Abstract

Throughout its seven-decade history, Peronism’s supporters have described Peronism as a sentiment, paraphrasing Evita Perón, who famously declared that Peronism “cannot be learned,” but rather “intuited” and “understood.” This chapter examines what it means to call a political ideology a “sentiment” to elucidate how populist ideology, and political ideology, more generally, are intrinsically affective. In this chapter, I analyze Peronist iconography, ritual, and its ineffable “mystique” (mísitica) to foreground the affective contours of populist politics more generally, arguing that Peronist sentiment resembles what Raymond Williams called a “structure of feeling”—the ineffable elements of ideology that mobilize our dispositions and perceptions.
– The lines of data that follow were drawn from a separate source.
# A fitted model's guesses for possibly hypothetical materials (not simulated directly)

Formula, Space group, System, Functional, Energy to exchange two nearby atoms [eV]
ZrCoP, Pnma, "pair of Co_Zr and Zr_Co antisite defects, charge: 0", ML-r²SCAN, 4.45
Gd3CuMoIrO10, Pm, "Mo and Ir on each other's sites, charge: 0", ML-r²SCAN, 0.75
YRuIn2, Pnma, "pair of In_Ru and Ru_In antisite defects, charge: 0", ML-r²SCAN, 1.61
VMg2, P6_422, "Mg–V exchange defect, charge: 0", ML-r²SCAN, 0.65
AsPtP, P-6m2, "pair of Pt_P and P_Pt antisite defects, charge: 0", ML-r²SCAN+rVV10, 2.76
HgP2, P2_1/c, "pair of P_Hg and Hg_P antisite defects, charge: 0", ML-r²SCAN+rVV10, 1.99
Cs2TlCa2Cl7, I4/mmm, "Cl and Tl on each other's sites, charge: 0", ML-r²SCAN+rVV10, 2.43
CaPb2WO6, Pa-3, "pair of Ca_W and W_Ca antisite defects, charge: 0", ML-r²SCAN, 3.24
RuOsP4, Fmm2, "pair of P_Ru and Ru_P antisite defects, charge: 0", ML-r²SCAN, 4.14
RbLi3S2, C2/m, "paired Li-on-Rb and Rb-on-Li antisites, charge: 0", ML-r²SCAN, 1.67
Zn2SiSe4, P2_1/c, "pair of Zn_Si and Si_Zn antisite defects, charge: 0", ML-r²SCAN+rVV10, 1.78
SrPdAgSi2, I-4m2, "pair of Si_Pd and Pd_Si antisite defects, charge: 0", ML-r²SCAN, 0.47
lanthanum aluminum oxide, Pnma, "pair of La_Al and Al_La antisite defects, charge: 0", ML-r²SCAN, 7.99
BaAg5, P6/mmm, "pair of Ba_Ag and Ag_Ba antisite defects, charge: 0", ML-r²SCAN, 2.23
ordered In0.125Ga0.875Sb, F-43m, "pair of Ga_In and In_Ga antisite defects, charge: 0", ML-r²SCAN+rVV10, -0.18
ZnGa2SnAs4, I-42m, "pair of Ga_Sn and Sn_Ga antisite defects, charge: 0", ML-r²SCAN+rVV10, 0.23
Mo3Zn, Immm, "pair of Mo_Zn and Zn_Mo antisite defects, charge: 0", ML-r²SCAN, 1.23
LaPtCuIn2, P4/nmm, "pair of Cu_Pt and Pt_Cu antisite defects, charge: 0", ML-r²SCAN, 0.16
KBiCr4O14, I4, "K and Bi on each other's sites, charge: 0", ML-r²SCAN, 0.85
W2PdB2, P4/mbm, "Pd and W on each other's sites, charge: 0", ML-r²SCAN, 2.04
Zr9O2N4, P-3c1, "Zr and N on each other's sites, charge: 0", ML-r²SCAN, 7.77
Sr10Al12Cu9Ni3, Cmmm, "Sr and Ni on each other's sites, charge: 0", ML-r²SCAN, 2.83
YIn3O3, P3m1, "pair of O_Y and Y_O antisite defects, charge: 0", ML-r²SCAN+U, 6.47
Sc3Ti10Bi2N8, P4/mmm, "pair of Ti_Sc and Sc_Ti antisite defects, charge: 0", ML-r²SCAN, 0.03
Hf2TeO6, P2_1, "pair of Hf_Te and Te_Hf antisite defects, charge: 0", ML-r²SCAN, 1.25
W7Zn, C2/m, "pair of W_Zn and Zn_W antisite defects, charge: 0", ML-r²SCAN, 0.54
TaPd7, C2/m, "pair of Pd_Ta and Ta_Pd antisite defects, charge: 0", ML-r²SCAN, 1.17
Sr9Th3Al2Ga6Ge16, P3m1, "pair of Al_Ge and Ge_Al antisite defects, charge: 0", ML-r²SCAN, 0.11
CuAl3As2Te2, P-4m2, "Cu and Al on each other's sites, charge: 0", ML-r²SCAN, 0.74
Mn2GeSi4O12, P1, "pair of Si_Mn and Mn_Si antisite defects, charge: 0", ML-r²SCAN+U, 2.81
SrMg(RuO4)2, C2/m, "pair of Sr_Mg and Mg_Sr antisite defects, charge: 0", ML-r²SCAN+U, 1.67
Y2Si3, Pnma, "pair of Si_Y and Y_Si antisite defects, charge: 0", ML-r²SCAN, 4.06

In doing so, I contribute to one of the central motivations of this volume—to elucidate the liminal aspects of political identity, participation, and transition by understanding ideology as a process of signification. This chapter attends to this conception of ideology through analysis centered on political agents, in this case, avid supporters of Peronism, whose appeal to icons and ritual foregrounds the relationship between sentiment, affect, dispositions, and ideology. Through poignant ethnographic scenes of Peronist sentiment and action, I foreground the primacy of affect in Peronism’s political praxes, pushing readers to consider the intrinsically affective nature of populist politics and political ideology, more generally.